Getting Started in Home Roasting


    Home roasting isn’t rocket science, but it takes a certain amount of experimentation, patience and do-it-yourself moxie. The East Bay is home to two top resources on how to choose and roast green coffee beans. Sweet Maria’s Web site (www.sweetmarias.com), published by Thompson Owen and Maria Troy of West Oakland, contains a wealth of information on buying and roasting beans. They also review and sell appliances for home roasting. Kenneth Davids’ book Home Coffee Roasting: Romance and Revival (St. Martin’s) covers the history, alchemy and all the whys and how-tos of home roasting. An Alameda resident who brews and writes in Oakland, Davids also publishes an online coffee buying guide (www.coffeereview.com).
    “Once you know what you’re doing,” Davids writes, “basic home coffee roasting ranks in difficulty somewhere between boiling an egg and making a good white sauce.”
    Read his book or log onto Sweet Maria’s for details on how to home roast. Here are tips to get you started:
    Prepare Your Palette: To begin to appreciate the complexity of coffee flavors, hold the cream and sugar. Try drinking your coffee black and tasting lighter-roasted coffee from a single origin (such as Costa Rican or Kenyan) as opposed to dark-roast blends.
    Try It Cheap: Dust off that hot-air popcorn popper left over from college dorm days, or buy one from a thrift store. It’s the best appliance to try home coffee roasting. The drawback: You can only roast small batches at a time, and there’s nothing to catch the chaff (though a big bowl will do). You also can use a skillet and agitate the beans as they heat by shaking the pan as you would a sauté.

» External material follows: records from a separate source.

DFT results

1. monoclinic Rb₂SrP₂O₇ (#15): r2SCAN pressure shift rate of the highest-frequency vibrational mode 8.8 cm-1/GPa, mode gamma of the highest-energy phonon 0.35, lowest mode Grüneisen constant from 50 cm-1 upwards -0.03, B_0 46 GPa
2. kagome Fe₃Sn₂: r2SCAN pressure shift rate of the highest-frequency vibrational mode 4.2 cm-1/GPa, mode gamma of the highest-energy phonon 1.31, B_0 82 GPa
3. monoclinic Zn₂MoO₄(SeO₃) (#4): r2SCAN pressure shift rate of the highest-frequency vibrational mode 2.1 cm-1/GPa, mode gamma of the highest-energy phonon 0.10, lowest mode Grüneisen constant from 50 cm-1 upwards -1.4, B_0 43 GPa
4. hexagonal ErPdTl (#189): r2SCAN pressure shift rate of the highest-frequency vibrational mode 2.7 cm-1/GPa, mode gamma of the highest-energy phonon 1.80, lowest mode Grüneisen constant from 50 cm-1 upwards 1.3, B_0 94 GPa
5. orthorhombic Ti₃Sn: r2SCAN pressure shift rate of the highest-frequency vibrational mode 4.4 cm-1/GPa, mode gamma of the highest-energy phonon 1.86, lowest mode Grüneisen constant from 50 cm-1 upwards 0.5, B_0 109 GPa
6. α-AgSbS₂ (#15): r2SCAN pressure shift rate of the highest-frequency vibrational mode -0.9 cm-1/GPa, mode gamma of the highest-energy phonon -0.07, lowest mode Grüneisen constant from 50 cm-1 upwards -0.36, B_0 23 GPa
7. tetragonal Mn3Ge (I4/mmm): r2SCAN pressure shift rate of the highest-frequency vibrational mode 4.1 cm-1/GPa, mode gamma of the highest-energy phonon 1.76, lowest mode Grüneisen constant from 50 cm-1 upwards 1.11, B_0 120 GPa [expt.: Mn3Ge (hexagonal, P63/mmc): bulk modulus = 66 GPa (resonant ultrasound spectroscopy)]
8. hexagonal Hf₃Cu₄Si₂ (#189): r2SCAN pressure shift rate of the highest-frequency vibrational mode 3.6 cm-1/GPa, mode gamma of the highest-energy phonon 1.51, lowest mode Grüneisen constant from 50 cm-1 upwards 1.44, B_0 160 GPa
9. In6WO12 (R-3): r2SCAN pressure shift rate of the highest-frequency vibrational mode 4.3 cm-1/GPa, mode gamma of the highest-energy phonon 0.92, lowest mode Grüneisen constant from 50 cm-1 upwards 0.39, B_0 174 GPa
10. monoclinic Mn₃In₂F₈ (#12): r2SCAN+U+rVV10 pressure shift rate of the highest-frequency vibrational mode 4.5 cm-1/GPa, mode gamma of the highest-energy phonon 0.19, lowest mode Grüneisen constant from 50 cm-1 upwards -1.0, B_0 17 GPa
11. black P (Cmce): r2SCAN+rVV10 pressure shift rate of the highest-frequency vibrational mode 3.2 cm-1/GPa, mode gamma of the highest-energy phonon 0.16, lowest mode Grüneisen constant from 50 cm-1 upwards -1.7, B_0 25 GPa [expt.: bulk modulus = 30.4 GPa (black, 298 K, isothermal)]
12. Gd2BiO2 (I4/mmm): r2SCAN pressure shift rate of the highest-frequency vibrational mode 6.3 cm-1/GPa, mode gamma of the highest-energy phonon 0.88, lowest mode Grüneisen constant from 50 cm-1 upwards 0.7, B_0 71 GPa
Computed values

PdCuZn2 (space group Fm-3m); DFT-HSE06; electronic density of states near the Fermi level (within about 0.4 eV) 0.252 states/eV per atom
Y2Pd9Te (space group P4/mmm), In(Pd) defect (site 2 of 4), 1 in 36; DFT-r2SCAN; electronic density of states near the Fermi level (within about 0.4 eV) 0.418 states/eV per atom
U2Ir2Sn (space group P4/mbm); DFT (LDA); electronic density of states near the Fermi level (within about 0.4 eV) 2.245 states/eV per atom; spin polarisation of the electronic states near the Fermi level 36.86 %; largest local spin magnetic moment μ_spin 0.749 μB
Hf3Zr2N5 (space group Cm), neutral V(N) defect (site 3 of 5), 30-atom cell; r2SCAN+SOC; electronic density of states near the Fermi level (within about 0.4 eV) 0.333 states/eV per atom
LaIr4Se8 (space group R-3m), Br(Se) defect (site 1 of 2), 1 in 16; DFT-r2SCAN; electronic density of states near the Fermi level (within about 0.4 eV) 0.272 states/eV per atom
CaIr2SiGe (space group I4mm), neutral Ir vacancy, 25-atom cell; DFT-PBEsol; electronic density of states near the Fermi level (within about 0.4 eV) 0.353 states/eV per atom
RhPtGe2 (space group Pmn2_1), Ag(Rh) defect, 1 in 8; HSE12s; electronic density of states near the Fermi level (within about 0.4 eV) 0.202 states/eV per atom
Rh3AuZn4 (space group Pmmm); WC; electronic density of states near the Fermi level (within about 0.4 eV) 0.367 states/eV per atom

    If you want to buy a real roaster, compact home units for small batches range approximately from $80 to $200. Buy a sampler pack of green beans for 9 bucks from Sweet Maria’s, and you’re ready to roast.

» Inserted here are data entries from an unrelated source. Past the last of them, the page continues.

Simulation summary

Compound & Symmetry & Case & Method & Remark & Result & lab value \\
\hline
Ag$_{3}$LiO$_{2}$ & Pn$\bar{3}$m & - & WC & - & calculated E$_{gap}$ 0.00 eV & - \\
K3In3Bi2 & P-6m2 & - & DFT (r2SCAN) & - & volume per atom 38.0 Å^3/atom & - \\
KH$_{2}$OCl & Cmcm & - & DFT-PBEsol & - & ρ$_{calc}$ 1.715 g/cm³; mean distance to the closest neighbouring atom 1.568 Å; a-axis lattice constant 8.463 Å; lattice parameter b 9.410 Å; unit-cell parameter c 9.003 Å; average distance from the K site to its 2 nearest neighbors 2.730 Å & - \\
ordered Hf$_{0.5}$Ti$_{0.5}$O$_{2}$ & I$\bar{4}$m2 & +1.5% biaxial strain in the (110) plane, other dimensions held & DFT (LDA) & - & electron band mass 0.77 mₑ & - \\
Ta2Re2SeTe7 & P3m1 & - & optB88-vdW & - & calculated E$_{gap}$ 0.00 eV & - \\
B1 NaBr & - & - & WC & without LO-TO splitting & highest Γ-point phonon frequency 135 cm-1 & NaBr (Fm-3m): highest zone-centre phonon = 135 cm⁻¹ (film, far-infrared transmission) \\
SnPbBa$_{2}$O$_{6}$ & P4/mmm & - & MACE-MPA-0 (machine-learned potential) & - & bulk modulus B 117 GPa & - \\
TiWC$_{2}$ & Pmm2 & - & DFT (LDA) & - & density of states N(E) averaged over approximately E$_{F}$ ± 0.2 eV 0.840 states/eV per atom; average Fermi velocity 2.669 10⁵ m/s & - \\
VReS4 & - & sheet, +4.5% uniaxial strain along a shortest lattice vector, other dimensions held & DFT-PBE & - & strain energy per atom 20.05 meV atom⁻¹; 2D uniaxial stress σ (positive in tension) 4.951 N/m & - \\
Na2YTe2F & Cmmm & - & DFT-PBE & - & calculated E$_{g}$^dir 1.290 eV & - \\
Au2ZnO4 & I41/amd & - & DFT (r2SCAN) & - & formation enthalpy -0.52 eV per atom & - \\
TiSi5C5Sn & Pm & - & DFT-PBEsol & - & average distance from the Ti site to its 4 nearest neighbors 2.343 Å & - \\
B6NSb5 & P3m1 & - & AM05 & - & density of states N(E) averaged over approximately E$_{F}$ ± 0.4 eV 0.102 states/eV per atom & - \\
SnZn$_{2}$Se$_{2}$Te & P3m1 & at 1.5 GPa & vdW-DF2 & - & volume per atom 28.5 Å^3/atom & - \\
Al$_{6}$VY & Cmcm & Amm2 order with 100% unlike pairs & DFT-PBE & - & density of states N(E) averaged over approximately E$_{F}$ ± 0.4 eV 0.433 states/eV per atom & - \\
GeO2 & Pa-3 & - & PET-OMAD-S (machine-learned potential) & - & volume per atom 8.7 Å^3/atom & GeO2 (P42/mnm): volume = 9.23 Å³/atom (diffraction) \\
Pb$_{2}$Ir$_{3}$Eu$_{5}$ & I2$_{1}$3 & - & PBE+U & - & net spin moment 3.57 μB per atom & - \\
OsCaBa$_{2}$O$_{6}$ & Fm$\bar{3}$m & at 12 GPa & PET-OMat-S (machine-learned potential) & - & volume per atom 13.9 Å^3/atom & OsCaBa2O6 (Fm-3m) at ambient pressure: volume = 14.60 Å³/atom (diffraction) \\
SrAsFeMnO$_{6}$ & R3 & - & MS2 & - & max. atomic spin moment m$_{s}$ 2.547 Bohr magnetons & - \\
Co$_{2}$NiSe$_{4}$ & Fd$\bar{3}$m & - & DFT (r2SCAN) & - & density of states N(E) averaged over approximately E$_{F}$ ± 0.4 eV 0.474 states/eV per atom & - \\
Cs2Mn6O7 & P42/mnm & - & PBE+U & - & max. atomic spin moment m$_{s}$ 4.570 Bohr magnetons & - \\
InN & - & - & DFT-PBEsol & - & bulk modulus B 135 GPa & bulk modulus = 125.5 GPa (wurtzite, fitted with unusually high pressure derivative 12.7, angle-dispersive X-ray diffraction) \\
In$_{5}$B$_{3}$N$_{8}$ & Cmm2 & - & DFT-PBEsol & - & ρ$_{calc}$ 6.661 g/cm³; mean distance to the closest neighbouring atom 1.851 Å; a-axis lattice constant 6.187 Å; lattice parameter b 6.279 Å; unit-cell parameter c 9.223 Å; average distance from the B site to its 4 nearest neighbors 1.703 Å & - \\
B20 RuSi & - & - & PET-OMat-S (machine-learned potential) & without LO-TO splitting & highest Γ-point phonon frequency 431 cm-1 & - \\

{"formula": "tetragonal Ge1 Mn2 Ni9", "sg": "P4/mmm, tetragonal", "xc": "DFT-r2SCAN", "slope of ln(magnetic moment) vs. ln(volume)": 0.61, "bulk modulus [GPa]": 194}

    Don’t Be too Fussy About the Mess: Home roasting creates a wonderful, heady aroma. It also creates smoke and chaff (the thin skin that comes off the bean when it roasts). If you roast large batches and the smoke becomes too intense, turn on a stove hood fan or open a window. Most roasting appliances have a chaff collector, but keep a dustpan handy just in case.